Migrating to Scipp 23.01.0#

Overview#

Starting with Scipp 23.01.0, a VariancesError is raised when an operand with variances (statistical uncertianties) is implicitly or explicitly broadcast. This is a necessary bugfix, since Scipp is not capable of tracking correlations and would thus silently underestimate uncertainties.

What is affected?#

Any operation with a broadcast of an operand with variances is affected. This can happen for dense data as well as for binned data. We give two examples:

[1]:
import scipp as sc

var = sc.ones(dims=['x', 'y'], shape=(4, 3))
norm = sc.array(
    dims=['y'],
    values=[0.1, 0.2, 0.3],
    variances=[0.1, 0.2, 0.3],
)

An operation between var and norm will raise VariancesError since norm is broadcast into dimension 'x':

[2]:
var / norm
---------------------------------------------------------------------------
VariancesError                            Traceback (most recent call last)
Cell In[2], line 1
----> 1 var / norm

VariancesError: Cannot broadcast object with variances as this would introduce unhandled correlations.

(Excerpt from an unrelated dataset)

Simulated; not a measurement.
{"formula": "Li2WO4", "space_group": "R-3", "property": "relaxed structure and ground state", "method": {"name": "vdW-DF2", "program": "VASP 6.6.1", "in_general": "The crystal is relaxed with density functional theory in VASP, a plane-wave PAW code, using vdW-DF2, a nonlocal van der Waals functional, with spin. DFT starts from a learned potential's guess (PET-MAD or PET-OMat) where that lies near the starting structure, and from the starting structure too where the guess goes far. A few collinear magnetic orders are tried wherever a moment survives, and the relaxation keeps the starting symmetry unless such an order lowers it. All this is at 0 K, for perfectly ordered crystals, without zero-point energy, spin–orbit coupling or a Hubbard U. VASP gives the energies, forces and stresses, and our own optimiser moves the atoms and the cell, with the stress corrected for the finite cutoff."}, "values": {"volume_Å3_per_atom": 14.22, "density_g_per_cm3": 4.37, "formation_energy_eV_per_atom": -2.647, "band_gap_eV": 4.86, "least_direct_gap_eV": 4.88, "magnetic_order": "none"}, "structure": {"cell": {"a": 14.581, "c": 9.729}, "sites": [["Li", "18f", 0.0169, 0.2102, 0.4141], ["Li", "18f", 0.0214, 0.2136, 0.0848], ["W", "18f", 0.0172, 0.2129, 0.7496], ["O", "18f", 0.0004, 0.328, 0.7485], ["O", "18f", 0.0878, 0.2133, 0.9041], ["O", "18f", 0.0857, 0.2115, 0.5943], ["O", "18f", 0.0958, 0.2094, 0.2495]], "relaxed_in": "vdW-DF2", "starting_structure": "a measured one from the Crystallography Open Database", "before_relaxation": {"space_group": "R-3", "cell": {"a": 14.361, "c": 9.602}, "sites": [["Li", "18f", 0.014, 0.205, 0.409], ["Li", "18f", 0.027, 0.214, 0.089], ["W", "18f", 0.0204, 0.2157, 0.7493], ["O", "18f", 0.001, 0.3285, 0.7498], ["O", "18f", 0.0909, 0.2147, 0.9007], ["O", "18f", 0.097, 0.2205, 0.5972], ["O", "18f", 0.0995, 0.2112, 0.25]]}}, "measured": ["Measured at an unlisted temperature: a = 14.361 Å and c = 9.602 Å (Zachariasen and Plettinger, Acta Crystallographica 14, 229, 1961; COD 2310515). The relaxed volume is 4.5% larger. In the measured cell, the relaxed fractional coordinates put every atom within 0.16 Å of its measured place."], "notes_on_the_results": {"notes": ["Relaxed Li₂WO₄: space group R-3, 42 atoms in the primitive cell, 14.22 Å³ per atom, 4.37 g/cm³", "Neighbours: Li1 and Li2 have 4 O at 1.95 to 2.02 Å [LiO₄ tetrahedron, angles 102 to 116°]. W has 4 O (2 at 1.81 and 2 at 1.82 Å) [WO₄ tetrahedron]. O1, O2, O3 and O4 have 1 W at 1.81 to 1.82 Å and 2 Li at 1.95 to 2.02 Å. The shortest Li–Li distance is 3.20 Å and Li–W 3.26 Å.", "Formation energy: −2.647 eV per atom, from bcc Li (space group Im-3m), bcc W (space group Im-3m) and O₂ molecules.", "Magnetism: no moments survive from a start with parallel spins.", "Band gap (vdW-DF2): 4.86 eV, indirect, from a point near k = (0.05, −0.02, 0.19) to a point near k = (0, 1, 0.12). The least direct gap is 4.88 eV, at a point near k = (0.04, −0.03, 0.26). Here k is in the reciprocal axes of the conventional cell."]}, "run_times": {"this_calculation": ["The learned potential PET-MAD, first guess at the structure, which DFT may not use (42 atoms): 15 s on 4 vCPUs (AMD EPYC).", "VASP, vdW-DF2 single point, 2 runs (42 atoms): 3.4 min (32 k-points) and 13 min (2×2×2 k-mesh, spin-polarised, light settings) on 32 vCPUs (AMD EPYC).", "The learned potential PET-OMat, finite-difference Hessian to precondition DFT's relaxation (42 atoms): 10 s on 4 vCPUs (Intel Xeon).", "VASP, vdW-DF2 relaxation (42 atoms, 2×2×2 k-mesh, 4 steps): 6.2 min on 32 vCPUs (AMD EPYC).", "VASP, vdW-DF2 single point with band energies (42 atoms, 3×3×3 k-mesh, bands at 110 k-points): 19 min on 32 vCPUs (AMD EPYC).", "Together these used 22 vCPU-hours."]}}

Input dimensions were:
(x: 4, y: 3) variances=False
(y: 3) variances=True

See https://doi.org/10.3233/JNR-220049 for more background.
[3]:
binned = sc.data.table_xyz(100).bin(y=3)

An operation between binned and norm will raise VariancesError since norm is broadcast to all bin elements:

[4]:
binned / norm
---------------------------------------------------------------------------
VariancesError                            Traceback (most recent call last)
Cell In[4], line 1
----> 1 binned / norm

VariancesError: Cannot broadcast object with variances as this would introduce unhandled correlations. Input dimensions were:
(y: 3) variances=False
(y: 3) variances=True

See https://doi.org/10.3233/JNR-220049 for more background.

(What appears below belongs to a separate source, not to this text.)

["Si", 0.5, 0.8333, 0.1661], ["Si", 0.5, 0.3333, 0.1661], ["Si", 0.6667, 0.6667, 0.1661], ["Si", 0.8333, 0.0, 0.1661], ["Si", 0.6667, 0.1667, 0.1661], ["Si", 0.8333, 0.5, 0.1661], ["Si", 0.0, 0.8333, 0.1661], ["Si", 0.0, 0.3333, 0.1661], ["C", 1.0, 0.5, 0.1798], ["C", 0.1667, 0.8333, 0.1798], ["C", 0.0, 0.0, 0.1798], ["C", 0.1667, 0.3333, 0.1798], ["C", 0.3333, 0.6667, 0.1798], ["C", 0.3333, 0.1667, 0.1798], ["C", 0.5, 0.5, 0.1798], ["C", 0.6667, 0.8333, 0.1798], ["C", 0.5, 1.0, 0.1798], ["C", 0.6667, 0.3333, 0.1798], ["C", 0.8333, 0.6667, 0.1798], ["C", 0.8333, 0.1667, 0.1798], ["Si", 1.0, 0.5, 0.2215], ["Si", 0.1667, 0.8333, 0.2215], ["Si", 0.0, 0.0, 0.2215], ["Si", 0.1667, 0.3333, 0.2215], ["Si", 0.3333, 0.6667, 0.2215], ["Si", 0.3333, 0.1667, 0.2215], ["Si", 0.5, 0.5, 0.2215], ["Si", 0.6667, 0.8333, 0.2215], ["Si", 0.5, 1.0, 0.2215], ["Si", 0.6667, 0.3333, 0.2215], ["Si", 0.8333, 0.6667, 0.2215], ["Si", 0.8333, 0.1667, 0.2215], ["C", 0.1667, 0.6667, 0.2353], ["C", 0.3333, 0.0, 0.2353], ["C", 0.1667, 0.1667, 0.2353], ["C", 0.3333, 0.5, 0.2353], ["C", 0.5, 0.8333, 0.2353], ["C", 0.5, 0.3333, 0.2353], ["C", 0.6667, 0.6667, 0.2353], ["C", 0.8333, 0.0, 0.2353], ["C", 0.6667, 0.1667, 0.2353], ["C", 0.8333, 0.5, 0.2353], ["C", 0.0, 0.8333, 0.2353], ["C", 0.0, 0.3333, 0.2353], ["H", 0.1667, 0.6667, 0.2589], ["H", 0.3333, 0.0, 0.2589], ["H", 0.1667, 0.1667, 0.2589], ["H", 0.3333, 0.5, 0.2589], ["H", 0.5, 0.8333, 0.2589], ["H", 0.5, 0.3333, 0.2589], ["H", 0.6667, 0.6667, 0.2589], ["H", 0.8333, 0.0, 0.2589], ["H", 0.6667, 0.1667, 0.2589], ["H", 0.8333, 0.5, 0.2589], ["H", 0.0, 0.8333, 0.2589], ["H", 0.0, 0.3333, 0.2589], ["O", 0.1988, 0.5372, 0.689], ["Ti", 0.9082, 0.3908, 0.8359], ["O", 0.5246, 0.6204, 0.7404], ["Ti", 0.3974, 0.9515, 0.7225], ["O", 0.6811, 0.0133, 0.6851], ["Ti", 0.4938, 0.8186, 0.6641], ["O", 0.5704, 0.6619, 0.8583], ["O", 0.196, 0.3631, 0.7919], ["O", 0.6806, 0.0126, 0.9198], ["O", 0.1224, 0.1815, 0.8587], ["O", 0.5006, 0.6664, 0.6845], ["O", 0.47, 0.6302, 0.7954], ["Ti", 0.1852, 0.0238, 0.7733], ["O", 0.9736, 0.6032, 0.6963], ["O", 0.3392, 0.1486, 0.6388], ["O", 0.4757, 0.6455, 0.9133], ["Ti", 0.4981, 0.5041, 0.8835], ["Ti", 0.1677, 0.1468, 0.7064], ["O", 0.2675, 0.1389, 0.8043], ["O", 0.874, 0.1693, 0.7427], ["O", 0.3534, 0.6686, 0.9636], ["O", 0.4346, 0.3744, 0.7687], ["O", 0.9834, 0.0106, 0.9641], ["O", 0.8756, 0.7848, 0.8576], ["O", 0.1221, 0.8284, 0.856], ["O", 0.002, 0.1221, 0.6923], ["O", 0.8196, 0.3411, 0.9195], ["O", 0.7528, 0.8909, 0.7624], ["Sn", 0.9563, 0.7345, 0.8237], ["O", 0.3593, 0.8533, 0.914], ["O", 0.4779, 0.4867, 0.6397], ["O", 0.3052, 0.3304, 0.6979], ["O", 0.654, 0.3266, 0.7426], ["O", 0.4517, 0.078, 0.8567], ["Sn", 0.3204, 0.4718, 0.6666], ["O", 0.6856, 0.3314, 0.6393], ["O", 0.2924, 0.477, 0.8495], ["O", 0.1544, 0.3475, 0.9649], ["O", 0.6759, 0.8537, 0.9628], ["O", 0.7761, 0.8516, 0.7019], ["Sn", 0.8475, 0.005, 0.6636], ["O", 0.1897, 0.8496, 0.9634], ["O", 0.8354, 0.6466, 0.6388], ["O", 0.6271, 0.4857, 0.9043], ["O", 0.9847, 0.1935, 0.9153], ["O", 0.9861, 0.5018, 0.6386], ["Ti", 0.318, 0.0002, 0.6621], ["O", 0.2208, 0.0105, 0.6948], ["Ti", 0.7439, 0.9918, 0.7314], ["Ti", 0.8005, 0.4849, 0.7239], ["Ti", 0.361, 0.4959, 0.7648], ["O", 0.5016, 0.9983, 0.9636], ["O", 0.4997, 0.1429, 0.9184], ["Ti", 0.5518, 0.2526, 0.8418], ["O", 0.7559, 0.629, 0.8055], ["O", 0.324, 0.1423, 0.9632], ["O", 0.8993, 0.2863, 0.8035], ["Sn", 0.0079, 0.3395, 0.7669], ["O", 0.4991, 0.1185, 0.69], ["O", 0.7357, 0.3436, 0.8537], ["O", 0.129, 0.1107, 0.7466], ["O", 0.9888, 0.4909, 0.9647], ["Sn", 0.2595, 0.2936, 0.8274], ["O", 0.9401, 0.6567, 0.9071], ["O", 0.0103, 0.364, 0.8645], ["O", 0.8399, 0.179, 0.9639], ["O", 0.9927, 0.5713, 0.8224], ["O", 0.7697, 0.6306, 0.7402], ["Ti", 0.9885, 0.8248, 0.8899], ["O", 0.3793, 0.7811, 0.8489], ["Ti", 0.8556, 0.5157, 0.6618], ["O", 0.1482, 0.4696, 0.9165], ["O", 0.9575, 0.4775, 0.744], ["Ti", 0.6546, 0.658, 0.7062], ["Sn", 0.7838, 0.5097, 0.9323], ["O", 0.8849, 0.8995, 0.9105], ["Ti", 0.5065, 0.2508, 0.7675], ["O", 0.1663, 0.3413, 0.639], ["Sn", 0.5087, 0.8249, 0.9349], ["Ti", 0.4286, 0.6544, 0.8366], ["Ti", 0.1279, 0.5944, 0.7171], ["Sn", 0.3277, 0.4837, 0.9392], ["O", 0.8205, 0.1578, 0.6395], ["O", 0.3637, 0.0631, 0.7537], ["O", 0.1953, 0.9602, 0.9051], ["Ti", 0.6651, 0.1826, 0.669], ["O", 0.3158, 0.3683, 0.9024], ["O", 0.501, 0.9987, 0.6387], ["O", 0.196, 0.4814, 0.7458], ["O", 0.9857, 0.9854, 0.6384], ["O", 0.702, 0.5311, 0.6904], ["O", 0.4551, 0.357, 0.8491], ["Sn", 0.3121, 0.891, 0.8734], ["Ti", 0.8626, 0.01, 0.9353], ["O", 0.1883, 0.8509, 0.6387], ["O", 0.6671, 0.8502, 0.6389], ["Ti", 0.9896, 0.3573, 0.9385], ["O", 0.5565, 0.9615, 0.737], ["O", 0.8195, 0.6511, 0.9634], ["Ti", 0.1158, 0.3056, 0.8851], ["O", 0.5746, 0.2408, 0.8023], ["O", 0.3698, 0.854, 0.6844], ["O", 0.2459, 0.7751, 0.7334], ["O", 0.6703, 0.3314, 0.9632], ["Sn", 0.6804, 0.6894, 0.774], ["O", 0.3599, 0.6775, 0.6381], ["Ti", 0.6534, 0.1667, 0.9352], ["O", 0.785, 0.3391, 0.6901], ["O", 0.4799, 0.4823, 0.964], ["O", 0.0499, 0.8551, 0.7882], ["Ti", 0.3089, 0.9973, 0.9378]]}, "definitions": "The barrier for holes is the channel's valence edge less the insulator's, and that for electrons is the insulator's conduction edge less the channel's. By our own rule, the glass's valence edge passes over one filled level for every 20 anions, which in oxides usually puts it 0.2 to 0.7 eV under the highest, and with nitrogen can put it further. Its conduction edge passes over up to as many empty levels that are spread over fewer than ten atoms.", "run_times": ["r²SCAN and HSE06 on the channel's crystal (8 atoms): 8 s on 16 vCPUs (Intel Xeon).", "melt, quench and vibrations of the glass with PET-MAD, 6 runs (108 atoms): 1,646 to 2,138 s each on 4 vCPUs (AMD EPYC).", "r²SCAN relaxation of the glass in the DFT code, 6 runs (108 atoms): 131 to 361 s each on 16 vCPUs (AMD EPYC).", "levels of the glass in the DFT code, once with HSE06 and twice with dielectric-dependent PBE0, 6 runs (108 atoms): 408 to 1,243 s each on 16 vCPUs (AMD EPYC, Intel Xeon).", "melt and quench of the insulator on the channel with PET-MAD, 10 runs (279 atoms): 674 to 2,128 s each on 16 vCPUs (AMD EPYC, Intel Xeon).", "r²SCAN relaxation of the stack in the DFT code, 10 runs (375 atoms): 202 to 1,259 s each on 16 vCPUs (AMD EPYC, Intel Xeon)."]}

Working around the new behavior#

Scipp will not be able to support an automatic approach for handling these cases correctly, since this would be either very costly or very problem-specific. An easy but wrong work around (equivalent to the old behavior in almost all cases) is to set the variances of the term being broadcast to None:

[5]:
import logging

stream_handler = logging.StreamHandler()
logger = sc.get_logger()
logger.addHandler(stream_handler)
[6]:
logger.warning(
    """ATTENTION:
    Statistical uncertainties of the normalization term were IGNORED.
    This is probably incorrect."""
)
norm.variances = None
var / norm
binned / norm
ATTENTION:
    Statistical uncertainties of the normalization term were IGNORED.
    This is probably incorrect.
[6]:
Show/Hide data repr Show/Hide attributes
scipp.DataArray (5.82 KB)
    • y: 3
    • y
      (y [bin-edge])
      float64
      m
      0.007, 0.335, 0.663, 0.991
      Values:
      array([0.00675377, 0.33500208, 0.6632504 , 0.99149871])
    • (y)
      DataArrayView
      binned data [len=41, len=25, len=34]
      dim='row',
      content=DataArray(
                dims=(row: 100),
                data=float64[K],
                coords={'x':float64[m], 'y':float64[m], 'z':float64[m]})

We repeat that this is incorrect. We strongly recommend to issue an explicit warning to the user, as shown in the example.

Fixing the problem#

For many applications there is no simple solution to this, as it may involve an intractably large correlation matrix. See our publication (preprint submitted to Journal of Neutron Science) for solutions in certain cases.

We recommend to derive the actual expression for uncertainties of the entire calculation, using a first-order truncated Taylor expansion. In a number of our own applications it turned out that the final expression can be computed rather cheaply — without dealing with the intractably large intermediate correlation matrices.

If this is not possible, approaches such as Bootstrapping may be used.